The difference could be, and likely is, due to a number of factors. The cost of the ingredients (corn, rye, barley, yeast) probably doesn’t vary dramatically from one distiller to another. Nor the cost of the barrel (about $250) which must be new American white oak (bourbon barrels can’t be re-used for bourbon, but are often repurposed to age other spirits). Then there are labor costs and utilities, etc. But a big factor is aging. The minimum requirement for bourbon is a two-year aging process. More expensive brands specify much longer periods (although you won’t find the time on the label). Consider, however, the evaporation that occurs as bourbon ages – called the “angels’ share” this lost spirit can be as much as 10 percent the first year in the barrel, and averages 4 percent each additional year. Obviously an eight-year aging will result in substantially less bourbon to eventually bottle than the minimum two-year aging.

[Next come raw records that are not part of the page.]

Simulation summary

Compound; Symmetry; Case; Theory; Remark; Result
alpha-quartz SiO2; P3221; C-B pair (C(Si)–B(Si)), charge 0, spin 1/2, about C1 symmetry, nucleus: Si with 4 O at 1.60 to 1.66 Å, 1.66 Å from the atom with the most spin; r²SCAN on HSE06 geometries; -; net spin on the atom (in its Voronoi cell) -0.003 electrons
baddeleyite-type HfO2; -; N-N pair (N(O)–N(O)), charge +1, spin 1/2, on the O site with 3 Hf at a mean 2.08 Å and the O site with 3 Hf at a mean 2.08 Å, about C1 symmetry, nucleus: Hf with 6 O at 2.04 to 2.26 Å and 1 N at 2.19 Å, 3.04 Å from the atom with the most spin; PBEsol on HSE06 geometries; -; net spin on the atom (in its Voronoi cell) 0.039 electrons
β-Si3N4; -; interstitial Fe, charge +2, spin 2, about Ci symmetry, nucleus: Si with 4 N at 1.72 to 1.78 Å, 3.47 Å from the atom with the most spin, mean of 2 alike, the 2nd highest in isotropic coupling's size of 3 such; r²SCAN on HSE06 geometries; -; net spin on the atom (in its Voronoi cell) 0.002 electrons
diamond-cubic Ge; Fd-3m; vacancy of Ge, at the measured lattice, charge -1, spin 1/2, about Cs symmetry, nucleus: Ge with 4 Ge at 2.45 to 2.47 Å, 4.2 Å from the atom with the most spin, mean of 2 alike; HSE06; "probably depends on the cell's size; sensitive to the k-mesh"; "net spin on the atom (in its Voronoi cell) 0.036 electrons; net s spin on the atom (in its PAW sphere) 0.002 electrons; net p spin on the atom (in its PAW sphere) 0.021 electrons; net d spin on the atom (in its PAW sphere) 0.001 electrons"
diamond cubic Si; Fd-3m; Ga on Si's site next to a vacancy of Si, charge 0, spin 1/2, about Cs symmetry, nucleus: Si with 4 Si at 2.35 to 2.37 Å, 5.95 Å from the atom with the most spin, mean of 2 alike; HSE06; -; "net spin on the atom (in its Voronoi cell) 0.023 electrons; net s spin on the atom (in its PAW sphere) 0.002 electrons; net p spin on the atom (in its PAW sphere) 0.009 electrons"
ZnGaInO4; P2/m; F-F pair (F(i)–F(i)), Ga and Zn ordered in rows, charge -1, spin 1/2, about Cs symmetry, nucleus: F with 1 Ga at 1.89 Å and 1 Zn at 1.99 Å, part of the defect, 2.61 Å from the atom with the most spin, mean of 2 alike; PBEsol on HSE06 geometries; this charge is never the stable one; net spin on the atom (in its Voronoi cell) 0.005 electrons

So … we need a smooth cocktail at this point, am I right? Let’s return to gin, because in this heat, I just pour good bourbon over ice and sip very slowly. This cocktail is unique and incorporates a smooth liqueur with which most Americans are unfamiliar. Strega is an Italian herbal liqueur somewhat like Galliano that has pronounced flavors of mint, fennel and saffron. Delicious straight as an aperitif, it really shines in this riff on the Pimm’s Cup made popular at The Fat Radish in Savannah.
THE FAT RADISH RIFF ON PIMM’S CUP
1 oz. Pimm’s No. 1
½ oz. gin
½ oz. Strega
½ oz. strawberry syrup
¼ oz. fresh lemon juice
Ginger beer, to top
Garnish: mint sprig, orange slice, half strawberry, blueberries
Combine all the ingredients except the ginger beer in a shaker, add ice and shake to chill. Add ginger beer, then strain over fresh ice. Garnish.
There are recipes to make strawberry syrup from scratch, as the Fat Radish folks do, but I elected to buy the Smucker’s version at the grocery. Enjoy – and stay smooth! As the song says “make it real – or else forget about it.”